The output of neural networks can be hard to interpret. You’ll probably ask yourself questions like “How accurate is my model?” or “What do these numbers mean?” Not only that, but each kind of neural network has a different kind of output.
For example, in unsupervised learning using a restricted boltzmann machine or a Variational AutoEncoder the network learns to reconstruct input. This is best illustrated by discussing images. The best way to interpret reconstruciton is to see how well an image is reconstructed after the data is “noised” and fed into a neural network.
As you follow the MNIST tutorial, the best way to gauge your performace is to compare the initial image and network output side by side.
Another example would be multilayer networks. Multilayer networks are discriminatory classifiers; that is, they label things.
In machine learning, one metric used to determine how well a classifier performs is called the f1 score. The f1 score is a number between zero and one that explains how well the network performed during training. It is analogous to a percentage, with 1 being the equivalent of 100 percent predictive accuracy.

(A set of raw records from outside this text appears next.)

Relaxed structures: amorphous SiO2/HfO2 with an oxide layer of 75% Al and 25% Mg

Each slab has the added oxide between SiO2 below and HfO2 above. Learned potentials melted, quenched and relaxed it. DFT then relaxed only its middle, for up to 12 steps.

A slab (Al6Hf24Mg2O107Si24), relaxed in r2SCAN:
163
Lattice="10.5 0 0 0 10.5 0 0 0 28" pbc="T T F"
O 6.974 1.133 5.011
O 1.548 0.157 5.236
O 4.211 0.313 5.192
O 9.504 0.503 5.202
O 8.792 3.213 5.201
Si 8.408 1.641 5.6
O 10.424 8.464 5.729
O 9.564 5.928 5.849
Si 5.689 0.572 5.862
Si 2.854 0.858 5.908
Si 0.152 10.073 5.895
O 3.076 2.492 5.983
Si 8.686 4.574 6.146
O 7.142 5.053 6.128
O 6.045 9.573 6.356
Si 9.586 7.378 6.627
O 4.683 4.481 6.745
O 8.088 7.968 6.726
O 5.433 1.809 6.899
Si 4.251 2.934 7.044
O 8.391 1.663 7.235
Si 5.97 5.375 7.192
O 5.741 6.997 7.271
Si 6.633 8.383 7.269
O 2.651 0.529 7.518
O 0.215 10.229 7.531
O 0.504 2.255 7.573
O 9.149 4.119 7.64
Si 9.465 2.589 8.037
Si 1.196 0.878 8.152
O 10.138 7.206 8.16
O 3.826 2.789 8.584
O 6.43 4.784 8.628
O 6.766 9.087 8.711
O 9.34 2.189 9.609
Si 0.403 6.933 9.559
O 1.92 7.467 9.689
O 1.045 0.812 9.768
O 0.341 5.352 10.014
Si 3.684 2.968 10.135
O 4.59 6.078 10.099
Si 5.771 5.003 10.161
O 4.648 8.712 10.236
Si 6.113 9.309 10.174
O 2.294 3.701 10.394
Al 3.524 7.402 10.427
O 9.257 10.123 10.425
Si 10.08 1.013 10.452
O 9.879 7.611 10.646
O 5.049 3.631 10.664
O 5.994 0.35 10.756
O 3.606 1.522 10.809
Si 1.258 4.65 11.141
O 7.27 8.601 11.154
Si 8.898 8.747 11.165
O 6.877 5.26 11.336
Si 4.793 0.924 11.694
O 2.122 5.793 11.882
O 10.113 1.387 12.032
O 8.107 3.114 12.209
O 3.3 7.781 12.313
O 0.582 3.847 12.357
O 4.063 10.246 12.489
Si 7.686 4.639 12.62
O 9.141 8.607 12.82
O 7.745 0.548 12.936
Si 8.747 1.809 12.898
O 5.108 1.989 12.918
O 8.935 5.624 12.902
Si 2.289 6.719 13.188
Si 4.156 8.875 13.26
Al 9.582 7.016 13.639
O 5.667 8.553 13.676
O 0.842 7.14 13.807
Hf 7.478 9.332 13.878
O 2.593 2.008 13.965
Hf 0.813 2.904 14.016
O 6.903 4.469 14.039
Si 4.181 2.07 14.254
O 9.448 2.189 14.322
O 3.282 6.101 14.27
O 3.174 8.922 14.489
O 4.437 3.606 14.976
O 8.544 7.483 15.059
O 1.455 4.285 15.241
Al 3.116 4.782 15.337
O 4.743 1.056 15.362
Al 6.152 3.974 15.471
O 8.05 10.231 15.463
O 0.924 0.019 15.711
Al 2.363 9.546 15.784
Mg 9.768 9.544 15.848
O 6.519 2.699 16.744
O 6.191 5.209 16.731
Mg 8.125 1.258 16.874
O 2.309 8.117 16.867
O 10.149 2.596 17.011
O 3.279 5.531 16.991
O 9.918 5.459 16.977
Hf 8.255 6.731 17.05
O 10.075 7.946 17.053
O 3.08 10.495 17.089
O 2.887 2.524 17.211
O 6.278 7.582 17.192
Hf 1.168 6.447 17.314
Hf 4.805 1.142 17.397
Hf 1.122 1.268 17.476
Al 4.966 6.279 17.642
O 9.596 0.126 17.66
O 6.612 0.17 17.654
Hf 9.896 3.869 18.49
O 8.084 5.171 18.544
Hf 6.564 3.826 18.554
Hf 3.049 3.889 18.636
Hf 6.262 9.005 18.617
Hf 2.93 9.055 18.629
O 1.283 4.96 18.656
Hf 10.096 9.09 18.724
O 4.837 4.973 18.886
O 4.522 7.602 18.938
O 8.21 8.038 18.893
O 1.289 10.245 18.895
O 4.595 10.166 18.94
O 4.797 2.454 19.012
O 8.202 2.593 19.034
O 1.135 2.492 19.141
O 1.188 7.614 19.079
O 2.93 3.611 20.73
O 6.441 3.609 20.733
O 9.938 3.611 20.733
O 2.934 8.859 20.725
O 6.442 8.859 20.727
O 9.937 8.86 20.726
O 2.932 1.082 20.925
O 6.438 1.081 20.922
O 9.935 1.083 20.928
O 2.936 6.331 20.926
O 6.434 6.329 20.922
O 9.934 6.33 20.926
Hf 1.184 2.198 21.217
Hf 4.685 2.196 21.209
Hf 8.187 2.2 21.215
Hf 1.184 7.445 21.207
Hf 4.686 7.446 21.21
Hf 8.185 7.447 21.208
Hf 2.933 4.859 22.317
Hf 6.435 4.862 22.316
Hf 9.934 4.86 22.319
Hf 2.934 10.107 22.312
Hf 6.437 10.11 22.312
Hf 9.934 10.107 22.313
O 1.184 0.753 22.743
O 4.685 0.755 22.735
O 8.184 0.757 22.742
O 1.187 3.564 22.693
O 4.682 3.564 22.681
O 8.19 3.565 22.692
O 1.183 6.007 22.74
O 4.686 6.007 22.743
O 8.181 6.008 22.74
O 1.187 8.81 22.682
O 4.686 8.814 22.681
O 8.188 8.814 22.683

A slab (Al6Hf24Mg2O107Si24), relaxed in r2SCAN:
163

DL4J has a class called Evaluation that will output f1 scores for you. The Evaluation class can also print out False Positive/negative rates, Confusion Matrix, and more.
Imagine each label is a binary matrix of 1 row and, say, 10 columns, with each column representing a number from one to 10. (The number of columns will actually vary with the number of possible outcomes, or labels.) There can only be a single 1 in this matrix, and it is located in the column representing the number labeled. That is, [0 1 0 0 0 0 0 0 0 0] means two, and so forth. Each label is then assigned a likelihood of how accurately it describes the input, according to the features recognized by your network. Those probabilities are the network’s guesses. At the end of your test, you compare the highest-probability label with the actual number of the input. The aggregate of these comparisons is your accuracy rate, or f score.
In fact, you can enter any number of inputs into the network simultaneously. Each of them will be a row in your binary matrix. And the number of rows in your binary input matrix will be equal to the number of rows in your binary out matrix of guesses.
The Evaluation class is often used at the end of training to verify accuracy.
Evaluation eval = new Evaluation(3); INDArray output = model.output(testData.getFeatureMatrix()); eval.eval(testData.getLabels(), output); log.info(eval.stats());